Do you know Katy High?  Here she is, in 1963, with a big sash around her shoulders so she doesn’t forget her name.   Sorry for the large image; that’s the nature of Miss Katy High:

Katy High is not actually her real name.   This woman is 19-year-old Carol R Dettmann, Miss Tall USA 1963, from Milwaukee Wisconsin, topping out at a head-bumping 6 feet 1 inch tall.   Carol was brought on to promote a world-record-setting construction project in North Dakota, and her name is a pun.  Here’s a clue as to what Miss Dettmann was promoting:

Get it?  Katy High was promoting KTHI, a new set of TV call letters that were issued in 1963.   The station had gone by KXGO and KEND, but when they came upon their plan to build the tallest freestanding manmade structure in the world, it only seemed appropriate to call themselves “HI”gh.  In most promotional materials, the call letters were written as ktHI, further emphasizing the accomplishment of broadcast engineering. The previous record was held by WRBL and WTVM, at 1,749 feet tall in Columbus, GA, but when the FCC issued the permit to KEND-TV in May 8, 1963, they set a new record, the new tower measuring up at 2,063 feet.  If you’ll remember your high school measurements, a mile is 5,280 feet — so the KTHI tower is four tenths of a mile tall.  It might not seem like much, but it’s twice as tall as the Eiffel Tower, almost twice as tall as the Empire State Building, and was only recently surpassed in height by the Burj in Dubai.  The KTHI tower held the record until the 1970s, when a tower was built in Poland that stuck up a little higher into the sky, but that mast collapsed in the nineties, returning the title to North Dakota.  According to the marketing material sent out regarding the tower’s construction, the KTHI-TV tower is 339 Katy Highs tall (provided she’s in stocking feet).

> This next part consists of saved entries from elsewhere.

Predictions of a model fitted to DFT.

When NaSbO3/LaSc0.25Lu0.75O3 on SrGeO3(001) is calculated with an ML model of a dielectric-dependent hybrid + spin-orbit coupling (remark: this method failed a lab check), the hole barrier from the first layer into the second is -1.5 eV. When Mg3Bi6SbAu2 [Cmcm] is calculated with ML-DFT-r2SCAN, the bulk modulus is 51 GPa. When RaLuInO4 [Pca21] is calculated with ML-DFT-HSE06, the static dielectric constant is 17. We ran ML-DFT-HSE06 on PbO [Pca2<sub>1</sub>] and found that its electronic permittivity is 6.0. We ran ML-DFT-r2SCAN on AuRhSn [Pnma] and found that its estimated band gap is 0.0 eV. When Ga<sub>2</sub>U<sub>2</sub>BaP<sub>2</sub>O<sub>13</sub> [C2] is calculated with ML-r2SCAN+U+rVV10, the shear modulus is 39 GPa. When Co(0001) on SiC(110) (zinc blende structure) is calculated with ML-r2SCAN+rVV10 (remark: this method failed a lab check), the work of separation is 3.5 J/m². We ran ML-DFT-r2SCAN on V<sub>2</sub>Nb<sub>9</sub>Mn<sub>2</sub>Ta [R-3m] and found that its plasma frequency is 3.4 eV. We ran ML-DFT-r2SCAN on the TiCuNaSe<sub>3</sub>(102) surface [P2<sub>1</sub>/m] and found that its surface energy is 0.3 J/m². We ran ML-DFT-r2SCAN on a dilute Si solute in Sn [I41/amd] and found that its heat of solution from its element is 0.9 eV. We ran ML-r2SCAN+U on AuO<sub>5</sub>P [C2/c] and found that its bulk modulus is 37 GPa. We ran ML-RPBE on the Pb<sub>3</sub>Ti<sub>7</sub>Li<sub>2</sub>O<sub>18</sub>(21-1) surface [P-1] and found that its adsorption energy of N by RPBE is 2.2 eV. We ran ML-DFT-r2SCAN on Zn<sub>3</sub>Mn on an a-HfSiO<sub>4</sub> substrate (remark: a learned potential made the glass) and found that its unrelaxed work of separation is 0.4 J/m². When Ag(111) on Ta<sub>2</sub>C(01−12) is calculated with ML-r2SCAN+rVV10 (remark: this method failed a lab check), the work of separation is 2.6 J/m². When Al<sub>4</sub>GaSb<sub>5</sub> [R3m] (temperature: 300) is calculated with ML-r2SCAN+rVV10, the mean lattice thermal conductivity with one isotope of each element at 300 K by the Boltzmann equation in r2SCAN is 41 W/(m K). When Y<sub>2</sub>GeMoO<sub>8</sub> [I-4] is calculated with ML-DFT-HSE06, the estimated band gap is 3.8 eV. We ran ML-DFT-r2SCAN on an isolated Ti solute atom in Rh [P6<sub>3</sub>/mmc] and found that its heat of solution from its element is -2.7 eV. We ran ML-r2SCAN+rVV10 on CaNa<sub>2</sub>Te<sub>2</sub> [Ibam] and found that its hole mass is 1.1 m_e. We ran ML-HSE06 with spin-orbit coupling where it matters, averaged at 300 K, over all directions on CuGeAsO [Pca2<sub>1</sub>] (carriers: holes) and found that its mean hole mass in HSE06 is 0.5 mₑ. We ran ML-r2SCAN+rVV10 with HSE06 band edges on Pm-3m LaSn<sub>3</sub>(110) deposited on Pm-3m CsBr(110) (remark: this method failed a lab check) and found that its electron barrier is 1.6 eV. When Mg on Cu's site in Cu2InAlS4 [I-4] is calculated with ML-r2SCAN with HSE06 band edges (remark: further charges may be stable), the transition level above valence band (+1/0) is 2.0 eV. When amorphous aluminum barium silicon oxynitride (Al<sub>0.37</sub>Ba<sub>0.32</sub>Si<sub>0.31</sub>O<sub>1.069</sub>N<sub>0.284</sub>) is calculated with ML-r2SCAN with HSE06's shift (remark: a learned potential made the glass; this method failed a lab check), the estimated Tauc gap is 4.6 eV. We ran ML-HSE06 + spin-orbit coupling on the junction between Zn<sub>0.0625</sub>Mg<sub>0.9375</sub>S<sub>0.6875</sub>Se<sub>0.3125</sub> and Al<sub>0.3125</sub>Ga<sub>0.6875</sub>As grown on GaAs(001) (remark: this method failed a lab check) and found that its hole barrier from the first layer into the second is -2.0 eV. When the (110) surface of YNGa2 [Cmcm] is calculated with ML-RPBE, the adsorption energy of S by RPBE is -1.6 eV. When GeSn<sub>2</sub>O<sub>6</sub> [Cc] is calculated with ML-r2SCANh (remark: without LO-TO splitting), the highest zone-center phonon is 862 cm⁻¹. When InAl<sub>3</sub>Nb<sub>8</sub>Li<sub>4</sub>Cs<sub>8</sub> [Ibam] is calculated with ML-r2SCAN+rVV10, the formation energy is 0.1 eV per atom. We ran ML-RPBE on the Pd<sub>2</sub>HfY(01-12) surface [R-3m] and found that its adsorption energy of C by RPBE is 1.9 eV. When a Fe atom occupying a Ca lattice site in Ca<sub>2</sub>SiO<sub>4</sub> [I4/mmm] is calculated with ML-r2SCAN with HSE06 band edges (remark: further charges may be stable), the transition level above valence band (+1/0) is 2.3 eV. We ran ML-r2SCAN+rVV10 on Ag<sub>3</sub>GaAl<sub>2</sub>Be<sub>2</sub>Ca<sub>4</sub>S<sub>12</sub> [P-1] and found that its bulk modulus is 61 GPa. When Mo(110) on CaSnO<sub>3</sub>(001) is calculated with ML-r2SCAN+rVV10 with HSE06 band edges, the electron barrier is 0.2 eV. When the In<sub>2</sub>IrSr<sub>6</sub>(001) surface [P2<sub>1</sub>/c] is calculated with ML-DFT-r2SCAN, the work function is 2.7 eV. When NbSbO<sub>4</sub> [I4<sub>1</sub>/amd] is calculated with ML-DFT-r2SCAN, the electronic permittivity by r2SCAN is 6.5.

Estimates from a network trained on simulations (not simulated directly).

According to ML-r2SCAN+rVV10, P4/nmm BaHI(001) on Pca21 ZrO2(110), fit 4 has a closest atomic contact across the interface of 2.9 angstrom.

At the ML-r²SCAN level, Bi3Zr2In3 [Pmmm, no. 47] shows an average imaginary part of the interband relative permittivity (800–2500 nm) of 42.

At the ML-r²SCAN level, Pt3Au2Mg4 [C2/m, no. 12] shows a Pugh ratio (K/G) of 2.8.

According to ML-r²SCAN, ZrPt5Sb [R3] has a Debye characteristic temperature of 226 K.

At the ML-r2SCAN shifted to the HSE06 gap level, rhombohedral pyrochlore La3Zn2Sb3O14 shows a Δn (long-wavelength limit) of 0.010.

At the ML-r2SCAN+rVV10 and r2SCAN level, Rb3AuO (rubidium auride oxide) [Pmn21, no. 31] shows a polaron binding energy for electrons of 61 meV.

At the ML-r2SCAN+U shifted to the HSE06 gap level, Bi6SO8 [Fm-3m, no. 225] shows a νd of 11.

According to ML-r²SCAN, BaMg2Ni9 [R-3m, no. 166] has a lattice vibrational free energy at 1000 K of -361 meV/atom.

According to ML-r²SCAN, Fr3Ta3TlRuO12 [P-1, no. 2] has a phonon zero-point energy EZP of 56 meV/atom.

According to ML-r²SCAN, Rb2MgH4 [Pnma] has a valence-band density-of-states effective mass of 6 m_e.

At the ML-r2SCAN+rVV10 shifted to the HSE06 gap level, Cs2KTc2Ge2Br11 [Imm2, no. 44] shows an energy at which direct absorption first reaches 1 per micrometre of 1.8 eV.

According to ML-r²SCAN, Tl3LiMg2F9 [P-3m1, no. 164] has a minimum plasma frequency of 1.2 eV.

At the ML-r²SCAN level, NNbInC [P-6m2] shows an imaginary dielectric function ε2 (interband only) at 5 eV of 11.

At the ML-HSE level, BaAlSb3 [Cc, no. 9] shows a predicted min. direct gap (incl. SOC) of 1.1 eV.

According to ML-r2SCAN+rVV10, Cu3OsBr8 [C222] has a largest spin magnetic moment in an atom-centered sphere of 0.8 μ_B.

According to ML-r2SCAN+U, ScCu2O4 [I41/a] has a total magnon bandwidth W_mag of 29 meV.

At the ML-r²SCAN level, Na2CrSn7O18 [Cmcm, no. 63] shows a cohesive energy including spin-orbit coupling of 4.5 eV per atom.

At the ML-r2SCAN+rVV10 shifted to the HSE06 gap level, Al(OH)Se [Cm] shows a Δn (long-wavelength limit) of 0.23.

According to ML-r2SCAN+rVV10, amorphous Ti0.6Al0.33Si0.07Ox (remark: a learned potential made the glass) has a mean cationic coordination number ⟨CN⟩ of 5.2.

According to ML-r²SCAN, Ba3CaGeN4 [P21/c, no. 14] has a calculated density of 5.5 g/cm3.

At the ML-r2SCAN+U level, Sr3U2Ga8Si3O24 [P-1, no. 2] shows a transverse acoustic velocity of 3.0 km s⁻¹.

According to ML-r²SCAN, Co47Cu16In [I4/mmm] has an atomization energy per atom of 4.4 eV per atom.

At the ML-r²SCAN level, AlNbO4 (aluminum niobate) [I41md, no. 109] shows a maximum longitudinal piezoelectric voltage coefficient g33* of 10 mV m/N.

According to ML-r²SCAN, NaTiVO5 [C2/c] (at 300 K) has a heat-capacity-weighted relative anharmonic linewidth (% of phonon frequency) of 6.8.

According to ML-r²SCAN, LaScO3 [C2] has a polaron effective mass mp* (holes) of 7 m_e.

At the ML-r2SCAN+rVV10 with HSE06 band edges level, interstitial H in InAl3Sb4 [P-43m] (in the growth that favours it most) (remark: further charges may be stable) shows a formation energy (charge +1, Fermi level at VBM) of 1.4 eV.

According to ML-r2SCAN with HSE06 band edges, a Cl self-interstitial (Cl_{i}) in Sr2SCl2 [I4/mmm, no. 139] (remark: further charges may be stable) has a (0/−) CTL below the CBM of 3.1 eV.

At the ML-r2SCAN with HSE06 band edges level, F incorporated on the Te sublattice (FTe) in Cu2ZnSiTe3S [Cm, no. 8] (defect formation energy minimized over growth conditions) (remark: further charges may be stable) shows a formation energy (charge -1, Fermi level at VBM) of 3.1 eV.

According to ML-r2SCANh, Cs3Li2MgPSeS [P4/nmm, no. 129] has a predicted electronic band gap Eg with SOC included of 2.2 eV.

According to ML-r²SCAN, FeVMo2S8 [Pmm2, no. 25] has a total magnon bandwidth W_mag of 233 meV.

According to ML-r²SCAN, Ca(BF4)2 (calcium tetrafluoroborate) [I213, no. 199] has an optical birefringence of 0.00.

According to ML-r2SCAN+U+rVV10, K2MnCl4 (potassium tetrachloromanganate(II)) [I4/mmm, no. 139] has a largest spin magnetic moment in an atom-centered sphere of 4.4 μ_B.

The KTHI tower is still in service, standing tall on the prairie, broadcasting to the entirety of the Red River Valley — which, in 1995, brought about another call letter change.  To reflect their service to the Valley, rather than a record-setting mast, the station changed their letters to KVLY.

Miss Carol Dettmann experienced a name change of her own: she married not long after her she visited Fargo to be the mascot of the tallest antenna in the world.